Keshav Pingali, a professor at the University of Texas at Austin, has been awarded the prestigious 2023 ACM-IEEE CS Ken Kennedy Award. The accolade, one of the highest distinctions presented by the IEEE Computer Society (IEEE CS) and the Association for Computing Machinery (ACM), recognizes individuals who have made exceptional contributions to programmability or productivity in high-performance computing and significant community service or mentoring contributions.
The award, which includes a certificate of recognition and a $5,000 honorarium, will be officially presented to Pingali in November at the International Conference for High-Performance Computing, Networking, Storage, and Analysis (SC23).
Pingali's notable contributions encompass various facets of software theory and practice, particularly in the domains of compilers, tools, and programming languages related to parallelism and memory management. His accomplishments include the development of program transformation algorithms aimed at optimizing cache utilization, the creation of innovative representations for program restructuring, and the introduction of symbolic analysis techniques tailored for intricate numerical algorithms.

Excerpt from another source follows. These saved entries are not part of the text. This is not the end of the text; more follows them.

Relaxed structures from a DFT study of Se on O's site in Al2O3 (R-3c)

They can include metastable forms, forms that only their symmetry keeps from distorting, and reference structures, such as a clean host or a free molecule. Many lattices were held, and may come from another functional. Learned potentials proposed many of the starting structures, and made any amorphous part.

A supercell with the defect (76 Al, 113 O and 1 Se atoms), relaxed in r2SCAN:
190
Lattice="4.7596 10.9917 -4.3321 7.1393 -9.6178 -4.3321 -11.8989 -1.374 -4.3321" pbc="T T T"
Al 0.006 -0.02 -11.142
Al 0.022 -2.777 -10.624
Al -2.353 1.363 -10.583
Al 2.424 1.392 -10.629
O -0.672 -1.293 -9.853
O -0.928 -4.133 -9.768
O -3.133 -2.907 -9.785
O 1.674 -2.869 -9.766
O 4.074 -1.268 -9.757
O -3.327 -0.033 -9.801
O 1.587 -0.038 -9.819
O -0.625 1.299 -9.837
O 4.05 1.27 -9.751
O 1.676 2.865 -9.762
O -0.918 4.133 -9.752
O -3.116 -5.398 -9.745
O 6.226 0.007 -9.742
O -3.09 2.847 -9.727
O -3.106 5.387 -9.748
Al -2.37 -1.48 -9.042
Al -4.769 -5.502 -8.904
Al -0.02 -5.488 -8.897
Al 2.472 -1.439 -8.918
Al 7.144 -1.376 -8.909
Al -4.76 2.753 -8.896
Al 0.021 2.78 -8.917
Al 4.768 2.757 -8.897
Al -2.379 6.881 -8.912
Al 0.348 0.043 -8.556
Al -4.754 -8.248 -8.424
Al -2.392 -4.162 -8.421
Al 2.368 -4.13 -8.416
Al -4.746 -0.012 -8.402
Al 4.782 0.014 -8.424
Al 9.519 -0.009 -8.431
Al 2.397 4.119 -8.421
Al -2.38 4.164 -8.435
Al -4.742 8.249 -8.445
O -3.812 -9.63 -7.612
O -6.407 -8.356 -7.584
O -1.646 -8.349 -7.588
O -4.03 -6.765 -7.579
O 0.726 -6.749 -7.574
O -6.223 -5.5 -7.585
O -1.461 -5.513 -7.582
O 3.292 -5.474 -7.553
O -4.044 -4.247 -7.582
O 0.72 -4.227 -7.58
O 5.496 -4.228 -7.571
O -1.663 -2.709 -7.604
O 3.142 -2.655 -7.592
O -6.436 -2.645 -7.581
O 7.864 -2.644 -7.59
O -3.902 -1.417 -7.556
O 1.007 -1.406 -7.622
O 5.683 -1.375 -7.583
O 10.442 -1.39 -7.604
O -6.416 -0.111 -7.578
O 3.134 -0.108 -7.586
O 7.867 -0.12 -7.59
Se -1.572 0.026 -7.581
O 5.502 1.491 -7.575
O 10.248 1.482 -7.599
O 0.837 1.557 -7.626
O -6.255 2.768 -7.567
O 3.333 2.761 -7.577
O 8.068 2.753 -7.578
O -4.036 4.028 -7.579
O 0.749 4.035 -7.58
O 5.502 4.018 -7.569
O -6.399 5.608 -7.591
O -1.644 5.633 -7.586
O 3.115 5.604 -7.577
O -3.828 6.878 -7.59
O 0.922 6.865 -7.571
O -6.387 8.125 -7.629
O -1.646 8.138 -7.583
O -4 9.735 -7.608
O -4.103 1.541 -7.537
O -1.445 2.874 -7.535
Al 9.516 -2.759 -6.755
Al -0.024 -2.735 -6.756
Al -7.134 -6.876 -6.743
Al -2.38 -6.871 -6.734
Al 2.369 -6.853 -6.718
Al -4.801 -2.771 -6.743
Al 4.766 -2.75 -6.734
Al -7.159 1.367 -6.74
Al 2.426 1.393 -6.729
Al 7.148 1.373 -6.738
Al -4.744 5.512 -6.743
Al 0.005 5.503 -6.736
Al 4.766 5.498 -6.738
Al -2.366 9.619 -6.743
Al -2.515 1.696 -6.605
Al -4.757 -5.497 -6.262
Al -0.002 -5.488 -6.252
Al -7.143 -1.37 -6.26
Al 2.382 -1.374 -6.264
Al 7.116 -1.379 -6.274
Al -9.527 2.745 -6.257
Al -2.359 6.867 -6.269
Al 2.382 6.868 -6.251
Al 7.143 6.868 -6.263
Al 2.383 -9.605 -6.237
Al 4.754 -5.495 -6.234
Al -4.865 2.786 -6.242
Al 0.022 2.777 -6.244
Al 4.78 2.757 -6.248
Al -2.481 -1.418 -6.122
O 4.033 -9.73 -5.409
O 1.65 -8.124 -5.397
O 6.41 -8.134 -5.415
O -0.913 -6.865 -5.41
O 3.834 -6.862 -5.397
O -3.108 -5.61 -5.415
O 1.647 -5.601 -5.407
O 6.409 -5.609 -5.408
O -5.499 -4.017 -5.422
O -0.736 -4.019 -5.409
O 4.029 -4.008 -5.407
O -3.334 -2.789 -5.375
O 6.212 -2.751 -5.416
O -8.061 -2.748 -5.426
O 1.456 -2.745 -5.427
O -10.241 -1.487 -5.431
O -5.505 -1.488 -5.397
O -0.746 -1.524 -5.36
O 4.026 -1.485 -5.42
O -7.875 0.114 -5.425
O 1.632 0.121 -5.435
O 6.402 0.103 -5.417
O -10.443 1.373 -5.42
O -5.713 1.386 -5.396
O 3.843 1.379 -5.415
O -7.881 2.641 -5.411
O 1.664 2.645 -5.412
O 6.417 2.639 -5.398
O 4.036 4.236 -5.412
O -5.516 4.257 -5.405
O -0.727 4.255 -5.397
O -3.295 5.505 -5.416
O 1.466 5.496 -5.411
O 6.223 5.496 -5.412
O -0.721 6.764 -5.418
O 4.037 6.757 -5.419
O 1.653 8.352 -5.414
O 6.418 8.351 -5.432
O 3.839 9.616 -5.42
O -3.166 0.146 -5.309
O -0.941 1.48 -5.325
O -3.205 2.727 -5.342
Al 4.757 -8.242 -4.568
Al -2.375 -4.145 -4.554
Al 2.372 -4.115 -4.576
Al -9.518 -0.003 -4.594
Al -0.022 0.016 -4.578
Al 4.759 -0.001 -4.574
Al 2.386 4.125 -4.569
Al 4.77 8.248 -4.593
Al -4.8 0.007 -4.539
Al -2.379 4.165 -4.532
Al 2.387 -6.867 -4.078
Al -4.764 -2.752 -4.077
Al 4.75 -2.753 -4.093
Al -0.002 -2.748 -4.089
Al -7.146 1.389 -4.09
Al 2.37 1.374 -4.09
Al 0.006 5.495 -4.092
Al 4.752 5.504 -4.096
Al -2.4 1.368 -4.019
O 0.923 -4.121 -3.251
O 3.105 -2.861 -3.255
O 0.73 -1.259 -3.251
O 3.295 0.002 -3.26
O 3.102 5.381 -3.255
O 3.112 -5.383 -3.24
O -1.655 -2.868 -3.237
O -4.042 -1.268 -3.226
O -6.223 0.012 -3.242
O -1.46 -0.003 -3.23
O -4.049 1.28 -3.2
O 0.726 1.264 -3.245
O -1.673 2.874 -3.217
O 3.101 2.857 -3.249
O 0.918 4.12 -3.247
Al -2.385 -1.382 -2.399
Al 2.376 -1.375 -2.421
Al -0.006 2.749 -2.405
Al 0.002 -0.003 -1.929

Relaxed structures: amorphous SiO2/HfO2 with an oxide layer of 75% Ti and 25% Cs

Each slab has the added oxide between SiO2 below and HfO2 above. Learned potentials melted, quenched and relaxed it. DFT then relaxed only its middle, for up to 12 steps.

A slab (Cs2Hf24O109Si24Ti6), relaxed in r2SCAN:
165
Lattice="10.5 0 0 0 10.5 0 0 0 29" pbc="T T F"
O 4.651 5.591 5.348
O 7.371 4.934 5.376
O 1.428 1.684 5.623
O 9.384 2.866 5.618
O 2.756 3.813 5.584
O 6.246 7.569 5.563
O 9.777 0.232 5.888
Si 6.162 5.963 5.865
O 4.251 1.66 6.05
Si 10.389 1.69 6.192
O 6.855 2.518 6.228
Si 8.045 3.649 6.205
Si 3.29 5.213 6.167
O 2.093 6.323 6.179
O 6.211 10.37 6.189
Si 2.782 2.344 6.272
O 8.3 8.687 6.336
O 0.492 8.458 6.526
Si 6.706 8.83 6.509
Si 5.757 1.38 6.663
Si 9.676 9.382 6.772
Si 1.117 7.121 7.218
O 6.214 5.723 7.471
O 8.59 4.231 7.644
O 3.717 4.89 7.697
O 10.267 6.33 7.704
O 10.495 1.789 7.824
O 2.528 2.356 7.891
O 6.161 8.542 8.006
O 5.701 1.542 8.276
O 9.468 9.701 8.342
O 0.676 4.146 8.508
Si 9.78 4.975 8.47
Si 5.046 5.304 8.503
O 2.06 7.514 8.489
Si 1.121 2.605 8.665
O 4.135 9.426 9.237
O 5.643 4.037 9.337
O 4.717 6.675 9.319
Si 5.261 8.229 9.3
O 1.512 10.226 9.375
Si 6.039 2.463 9.576
Si 10.427 9.807 9.624
O 7.604 2.141 9.93
O 9.385 5.323 10.015
Si 1.519 7.52 10.051
O 1.08 2.167 10.197
O 0.082 8.29 10.188
Si 2.89 9.829 10.179
O 9.637 0.322 10.572
O 1.345 6.063 10.659
O 6.056 8.293 10.68
O 5.197 2.072 10.904
O 2.55 8.417 10.944
Si 8.272 1.083 10.987
O 3.221 0.448 11.288
Si 10.426 5.51 11.293
O 7.155 10.498 11.371
Si 1.296 2.793 11.675
O 2.904 3.101 11.672
Si 3.911 1.825 11.825
O 0.33 4.042 11.804
Si 6.705 9.053 11.953
O 8.726 1.904 12.296
O 9.98 6.433 12.504
O 7.923 8.18 12.494
O 1.034 1.798 12.945
O 5.597 9.201 13.117
Cs 5.13 5.353 13.318
O 4.115 1.711 13.424
O 6.568 2.127 13.631
Si 8.097 1.675 13.765
Hf 8.788 7.199 13.943
Cs 1.874 9.35 13.871
O 8.243 0.154 14.302
O 7.992 5.443 14.343
O 0.286 4.106 14.464
Si 5.287 1.744 14.563
Ti 0.501 2.337 14.633
O 8.933 2.617 14.782
Ti 5.626 9.01 14.984
O 2.769 5.68 15.145
O 7.002 7.742 15.145
O 4.118 8.091 15.201
O 9.696 8.533 15.246
O 5.407 0.328 15.306
Hf 8.997 4.517 15.75
O 10.469 6.074 15.702
O 0.093 0.877 15.814
O 1.903 2.805 15.815
O 5.309 2.812 15.756
Ti 1.463 4.751 15.872
Ti 9.123 10.296 15.941
Hf 3.316 6.995 16.687
O 1.662 8.163 16.813
O 7.968 0.757 17.035
O 5.957 8.869 17.039
O 5.245 5.954 17.091
Ti 6.724 7.122 17.06
Hf 10.231 7.549 17.101
O 7.757 3.75 17.183
O 10.387 3.771 17.159
O 8.436 6.413 17.162
Hf 6.443 2.155 17.361
O 2.083 5.465 17.561
O 9.316 9.291 17.609
O 1.839 0.149 17.677
Hf 1.208 1.994 17.688
O 5.245 0.71 18.238
O 3.635 7.877 18.543
O 5.255 3.294 18.629
O 10.1 1.902 18.887
O 2.636 2.453 18.908
Hf 8.864 3.612 18.933
O 6.329 7.262 18.923
Hf 5.366 9.146 18.929
Hf 1.871 9.183 18.903
O 0.758 7.276 18.991
Hf 8.819 0.284 19.114
O 7.623 2.053 19.178
Hf 5.407 5.371 19.162
Ti 1.622 5.691 19.399
Hf 4.311 1.788 19.585
O 0.164 4.648 19.69
O 7.206 4.7 19.735
O 7.1 9.835 19.735
O 3.49 5.068 19.764
O 0.119 9.877 19.758
O 3.608 10.095 19.766
O 1.828 0.799 21.376
O 5.322 0.797 21.37
O 8.831 0.801 21.368
O 1.828 6.048 21.372
O 5.326 6.048 21.372
O 8.829 6.051 21.369
O 1.826 3.526 21.566
O 5.323 3.527 21.561
O 8.825 3.529 21.562
O 1.829 8.774 21.564
O 5.324 8.777 21.568
O 8.828 8.78 21.564
Hf 0.075 4.645 21.855
Hf 3.575 4.646 21.857
Hf 7.075 4.646 21.855
Hf 0.079 9.897 21.857
Hf 3.576 9.895 21.861
Hf 7.076 9.894 21.855
Hf 1.826 2.061 22.957
Hf 5.324 2.06 22.951
Hf 8.826 2.059 22.95
Hf 1.826 7.31 22.955
Hf 5.326 7.309 22.956
Hf 8.827 7.312 22.952
O 0.076 0.771 23.327
O 3.577 0.772 23.33
O 7.077 0.77 23.321
O 0.076 6.022 23.324
O 3.575 6.021 23.327
O 7.077 6.021 23.324
O 0.073 3.212 23.381
O 3.576 3.213 23.383
O 7.073 3.21 23.377
O 0.077 8.464 23.381
O 3.575 8.462 23.388
O 7.076 8.462 23.381

A slab (Cs2Hf24O109Si24Ti6), relaxed in r2SCAN:
165
Lattice="10.5 0 0 0 10.5 0 0 0 30" pbc="T T F"
O 0.847 8.879 5.426
O 0.932 1.259 5.642
O 0.265 6.257 5.753
O 2.784 7.264 5.768
Si 1.23 7.497 6.196
O 1.045 3.868 6.347
Si 0.783 10.255 6.277
O 8.918 4.305 6.415
O 5.348 8.243 6.378
O 4.71 5.647 6.506
Si 4.135 7.156 6.625
Si 10.377 4.962 6.66
Si 1.398 2.364 6.771
O 9.794 10.191 6.874
O 8.168 1.87 6.997
O 2.973 2.084 7.072
O 4.761 0.127 7.163
O 6.418 3.913 7.193
O 2.071 10.156 7.295
Si 7.937 3.423 7.37
Si 5.804 9.42 7.447
O 7.31 9.97 7.378
Si 8.584 0.428 7.621
Si 3.33 0.616 7.702
Si 5.347 4.935 7.822
O 1.03 7.616 7.826
O 0.608 2.029 8.152
O 10.328 5.417 8.222
O 3.703 7.353 8.184
O 4.253 4.157 8.731
O 5.888 6.121 8.844
O 8.192 3.64 8.944
Si 0.256 6.779 8.991
O 5.713 8.797 8.95
O 9.165 0.664 9.142
Si 4.938 7.411 9.241
O 3.46 0.611 9.309
Si 10.488 1.482 9.54
O 9.585 7.76 9.612
Si 3.793 3.626 10.197
O 1.013 0.518 10.315
O 1.169 6.404 10.276
O 2.553 2.611 10.38
Si 8.605 3.351 10.441
O 10.09 2.726 10.501
Si 2.547 0.991 10.58
O 7.555 2.204 10.848
O 4.47 7.548 10.782
O 3.196 4.935 10.879
O 5.014 2.937 11.022
O 7.552 7.254 11.148
Si 8.908 8.17 11.05
O 8.422 4.654 11.349
O 8.335 9.681 11.34
Si 1.896 5.652 11.5
Si 6.233 2.199 11.748
O 3.028 0.417 11.992
O 6.074 0.617 12.064
O 5.388 5.571 12.134
Ti 7.201 5.786 12.099
Si 4.352 6.843 12.239
O 9.987 7.879 12.233
O 0.887 4.663 12.269
O 2.743 6.64 12.527
Si 7.438 10.329 12.536
O 6.697 3.014 13.112
O 1.128 2.118 13.196
O 8.306 0.936 13.378
Si 0.493 3.579 13.43
O 9.369 3.376 13.535
O 6.952 9.185 13.547
O 4.921 7.611 13.582
Ti 2.227 0.728 13.666
O 7.381 6.531 13.743
Si 8.067 2.473 13.885
Ti 0.156 8.216 13.928
Si 6.444 7.802 14.193
O 1.169 9.783 14.569
O 3.373 1.285 14.742
O 0.746 6.793 14.711
O 1.068 4.17 14.816
O 9.314 8.722 15.013
Cs 4.023 4.183 15.434
O 7.752 2.58 15.454
O 6.612 7.88 15.8
Ti 0.311 5.39 16.027
O 9.05 5.899 16.171
Ti 0.272 9.878 16.36
Cs 5.502 0.323 16.631
O 9.331 0.439 16.566
Hf 8.524 7.698 16.583
Hf 8.872 2.313 17.088
O 10.289 3.684 17.053
O 0.029 8.199 17.186
O 1.376 5.779 17.42
O 1.315 0.225 17.528
O 7.91 8.375 18.411
O 7.51 2.69 18.481
O 4.726 2.509 18.735
O 4.988 8.92 18.78
O 9.952 1.96 18.886
O 7.237 5.623 18.856
O 4.768 5.72 18.875
O 9.825 5.74 18.909
Hf 0.55 3.977 18.981
Hf 0.722 7.243 19.028
Hf 6.202 7.381 19.201
Ti 0.817 0.556 19.345
Hf 6.022 3.981 19.262
O 0.066 9.294 19.366
O 1.868 2.522 19.477
O 2.522 7.717 19.843
O 1.728 5.316 19.924
O 2.47 0.198 20.069
O 7.684 0.31 20.249
Hf 3.648 2.049 20.309
Hf 3.856 9.24 20.348
Hf 8.546 2.078 20.421
Hf 3.509 5.877 20.415
Hf 8.771 9.165 20.363
Hf 8.592 5.653 20.458
O 7.508 7.484 20.736
O 7.346 3.846 20.776
O 9.949 3.897 20.753
O 4.552 3.974 20.847
O 10.088 7.319 20.846
O 4.818 0.473 20.916
O 10.136 0.599 20.94
O 4.876 7.432 20.913
O 3.634 2.197 22.531
O 8.881 2.195 22.528
O 3.629 5.689 22.533
O 8.878 5.689 22.535
O 3.632 9.188 22.535
O 8.881 9.185 22.533
O 0.907 2.191 22.728
O 6.158 2.19 22.723
O 0.904 5.69 22.736
O 6.155 5.689 22.73
O 0.906 9.188 22.731
O 6.156 9.189 22.728
Hf 5.044 0.44 23.017
Hf 10.295 0.44 23.015
Hf 5.041 3.939 23.016
Hf 10.291 3.939 23.02
Hf 5.041 7.437 23.017
Hf 10.292 7.439 23.023
Hf 2.379 2.19 24.115
Hf 7.628 2.19 24.112
Hf 2.378 5.688 24.12
Hf 7.626 5.688 24.118
Hf 2.377 9.188 24.118
Hf 7.627 9.188 24.116
O 1.232 0.44 24.541
O 3.672 0.442 24.487
O 6.481 0.441 24.541
O 8.92 0.442 24.482
O 1.229 3.938 24.547
O 3.67 3.939 24.49
O 6.479 3.938 24.541
O 8.92 3.938 24.492
O 3.669 7.438 24.488
O 6.479 7.44 24.544
O 8.919 7.439 24.493
O 1.229 7.441 24.551
Relaxed surfaces of NiRh3 (P63/mmc)

Miller indices refer to the conventional cell with roughly a = 5.3 Å, c = 4.3 Å. A slab's termination, or an adsorbate's site, needn't be the most stable one. Unless it was free, the lattice is the bulk crystal's, which may come from another functional.

A (10-10) slab (6 Ni and 18 Rh atoms, net moment 20.7 μB), relaxed in r2SCAN:
24
Lattice="4.2919 0 0 0 5.3245 0 0 0 26.6793" pbc="T T F"
Rh 1.073 0 7.266
Ni 1.073 2.662 7.356
Rh 3.219 1.368 7.918
Rh 3.219 3.956 7.918
Rh 1.073 1.351 9.53
Rh 1.073 3.974 9.53
Rh 3.219 0 10.264
Ni 3.219 2.662 10.263
Ni 1.073 0 11.818
Rh 1.073 2.662 11.797
Rh 3.219 1.313 12.547
Rh 3.219 4.012 12.547
Rh 1.073 1.313 14.133
Rh 1.073 4.012 14.133
Ni 3.219 0 14.861
Rh 3.219 2.662 14.882
Rh 1.073 0 16.415
Ni 1.073 2.662 16.416
Rh 3.219 1.351 17.149
Rh 3.219 3.974 17.149
Rh 1.073 1.368 18.762
Rh 1.073 3.956 18.762
Ni 3.219 2.662 19.323
Rh 3.219 0 19.414

A (10-10) slab (6 Ni and 18 Rh atoms, net moment 19.9 μB), relaxed in r2SCAN:
24
Lattice="4.2919 0 0 0 5.3245 0 0 0 26.6151" pbc="T T F"
Rh 1.073 1.35 7.297
Rh 1.073 3.975 7.297
Ni 3.219 0 7.943
Rh 3.219 2.662 7.889
Rh 1.073 0 9.472
Ni 1.073 2.662 9.483
Rh 3.219 1.358 10.21
Rh 3.219 3.967 10.21
Rh 1.073 1.349 11.794
Rh 1.073 3.976 11.794
Rh 3.219 0 12.544
Ni 3.219 2.662 12.523
Ni 1.073 0 14.092
Rh 1.073 2.662 14.071
Rh 3.219 1.313 14.821
Rh 3.219 4.011 14.821
Rh 1.073 1.304 16.405
Rh 1.073 4.02 16.405
Ni 3.219 0 17.132
Rh 3.219 2.662 17.143
Rh 1.073 0 18.726
Ni 1.073 2.662 18.672
Rh 3.219 1.312 19.318
Rh 3.219 4.012 19.318

A (0001) slab (6 Ni and 18 Rh atoms, net moment 20 μB), relaxed in r2SCAN:
24
Lattice="5.3245 0 0 -2.6623 4.6112 0 0 0 25.0698" pbc="T T F"
Rh 1.336 0.772 7.202
Rh 3.988 0.772 7.202
Ni 0 3.074 7.233
Rh 2.662 3.068 7.202
Ni 2.662 1.537 9.301
Rh 0 1.555 9.323
Rh -1.315 3.834 9.323
Rh 1.315 3.834 9.323
Rh 1.349 0.779 11.464
Rh 3.976 0.779 11.464
Ni 0 3.074 11.47
Rh 2.662 3.054 11.464
Ni 2.662 1.537 13.6
Rh 0 1.557 13.605
Rh -1.314 3.833 13.605
Rh 1.314 3.833 13.605
Rh 1.347 0.778 15.746
Rh 3.978 0.778 15.746
Rh 2.662 3.056 15.746
Ni 0 3.074 15.768
Ni 2.662 1.537 17.836
Rh 0 1.543 17.868
Rh -1.326 3.84 17.868
Rh 1.326 3.84 17.868

A (20-21) slab (12 Ni and 36 Rh atoms, net moment 41 μB), relaxed in r2SCAN:
48
Lattice="5.3245 0 0 2.6623 9.744 0 0 0 24.8528" pbc="T T F"
Rh 2.662 4.277 7.225
Rh 4.027 9.146 7.241
Rh 6.622 9.146 7.241
Ni 5.325 4.299 7.301
Rh 5.325 1.659 7.482
Rh 3.994 6.495 7.528
Rh 6.655 6.495 7.528
Ni 2.662 1.625 7.589
Rh 1.35 3.186 9.187
Rh 3.975 3.186 9.187
Rh 2.662 8.049 9.217
Ni 5.325 8.064 9.216
Ni 2.662 5.433 9.514
Rh 5.325 5.468 9.529
Rh 1.345 0.567 9.559
Rh 3.98 0.567 9.559
Rh 3.973 6.983 11.233
Rh 6.676 6.983 11.233
Ni 2.662 2.103 11.252
Rh 5.325 2.099 11.262
Rh 1.348 4.355 11.585
Rh 3.976 4.355 11.585
Ni 2.662 9.235 11.593
Rh 5.325 9.243 11.572
Rh 1.314 1.025 13.268
Rh 4.011 1.025 13.268
Ni 2.662 5.888 13.26
Rh 5.325 5.88 13.281
Rh 2.662 3.28 13.591
Ni 5.325 3.277 13.601
Rh 3.973 8.141 13.62
Rh 6.676 8.141 13.62
Rh 1.318 4.813 15.294
Rh 4.007 4.813 15.294
Ni 2.662 9.691 15.339
Rh 5.325 9.656 15.323
Rh 2.662 7.075 15.636
Ni 5.325 7.059 15.636
Rh 1.312 2.194 15.666
Rh 4.012 2.194 15.666
Ni 5.325 3.755 17.264
Rh 3.994 8.628 17.325
Rh 6.655 8.628 17.325
Rh 2.662 3.721 17.371
Ni 2.662 1.08 17.552
Rh 5.325 1.103 17.628
Rh 4.027 5.978 17.611
Rh 6.622 5.978 17.611

A (10-11) slab (8 Ni and 24 Rh atoms, net moment 27.4 μB), relaxed in r2SCAN:
32
Lattice="5.3245 0 0 2.6623 6.2995 0 0 0 26.383" pbc="T T F"
Rh 2.662 1.553 7.295
Ni 5.325 1.542 7.357
Rh 4.001 3.55 8.234
Rh 6.648 3.55 8.234
Rh 4.01 6.12 8.703
Rh 6.639 6.12 8.703
Ni 2.662 1.858 9.779
Rh 5.325 1.875 9.776
Rh 2.662 4.434 10.322
Ni 5.325 4.452 10.316
Rh 1.348 0.154 11.354
Rh 3.976 0.154 11.354
Rh 1.352 2.758 11.885
Rh 3.973 2.758 11.885
Ni 2.662 4.788 12.941
Rh 5.325 4.791 12.926
Ni 2.662 1.061 13.442
Rh 5.325 1.057 13.457
Rh 1.352 3.09 14.498
Rh 3.973 3.09 14.498
Rh 3.976 5.694 15.029
Rh 6.673 5.694 15.029
Rh 2.662 1.414 16.061
Ni 5.325 1.396 16.067
Ni 2.662 3.99 16.604
Rh 5.325 3.974 16.607
Rh 3.977 6.027 17.68
Rh 6.672 6.027 17.68
Rh 1.324 2.298 18.149
Rh 4.001 2.298 18.149
Ni 5.325 4.307 19.026
Rh 2.662 4.295 19.088

A (30-31) slab (16 Ni and 48 Rh atoms, net moment 55 μB), relaxed in r2SCAN:
64
Lattice="5.3245 0 0 2.6623 13.6765 0 0 0 25.2333" pbc="T T F"
Rh 4.03 8.838 7.267
Rh 6.619 8.838 7.267
Rh 2.662 11.095 7.254
Ni 5.325 11.083 7.345
Rh 1.327 6.274 7.945
Rh 3.998 6.274 7.945
Rh 2.662 4.044 7.971
Ni 5.325 4.083 8.047
Rh 5.325 1.523 8.601
Rh 4.027 12.939 8.583
Rh 6.622 12.939 8.583
Ni 2.662 1.491 8.705
Rh 2.662 8.063 9.382
Ni 5.325 8.082 9.378
Rh 4.012 10.355 9.389
Rh 6.637 10.355 9.389
Rh 1.352 3.27 10.079
Rh 3.972 3.27 10.079
Ni 2.662 5.53 10.069
Rh 5.325 5.563 10.083
Rh 1.344 0.746 10.807
Rh 3.981 0.746 10.807
Rh 2.662 12.145 10.784
Ni 5.325 12.15 10.793
Rh 3.971 7.324 11.526
Rh 6.678 7.324 11.526
Ni 2.662 9.609 11.544
Rh 5.325 9.607 11.526
Ni 2.662 2.509 12.268
Rh 5.325 2.499 12.286
Rh 1.347 4.778 12.292
Rh 3.978 4.778 12.292
Rh 3.978 11.385 12.941
Rh 6.672 11.385 12.941
Rh 5.325 13.663 12.947
Ni 2.662 13.653 12.965
Ni 2.662 6.553 13.689
Rh 5.325 6.556 13.707
Rh 3.971 8.838 13.707
Rh 6.678 8.838 13.707
Rh 1.319 1.74 14.426
Rh 4.006 1.74 14.426
Rh 2.662 4.017 14.449
Ni 5.325 4.013 14.441
Ni 2.662 10.632 15.164
Rh 5.325 10.599 15.151
Rh 3.972 12.892 15.155
Rh 6.677 12.892 15.155
Rh 1.312 5.807 15.845
Rh 4.012 5.807 15.845
Rh 2.662 8.099 15.852
Ni 5.325 8.08 15.856
Ni 5.325 0.995 16.528
Rh 2.662 0.963 16.632
Rh 1.298 3.223 16.65
Rh 4.027 3.223 16.65
Ni 5.325 12.079 17.186
Rh 3.998 9.888 17.289
Rh 6.652 9.888 17.289
Rh 2.662 12.119 17.263
Ni 5.325 5.079 17.889
Rh 2.662 5.068 17.979
Rh 4.03 7.325 17.967
Rh 6.619 7.325 17.967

Pingali holds the distinguished position of the W.A. "Tex" Moncrief Chair of Grid and Distributed Computing at the University of Texas at Austin. In addition to this role, he maintains joint appointments in the Department of Computer Science, the Oden Institute for Computational Engineering and Sciences, and the Department of Electrical and Computer Engineering.
He earned a Bachelor of Technology (B.Tech) degree from the Indian Institute of Technology, Kanpur, India. Subsequently, he obtained Master of Science (S.M.) and Electrical Engineering (E.E.) degrees from the Massachusetts Institute of Technology (MIT). He received a Doctor of Science (Sc.D) degree from MIT.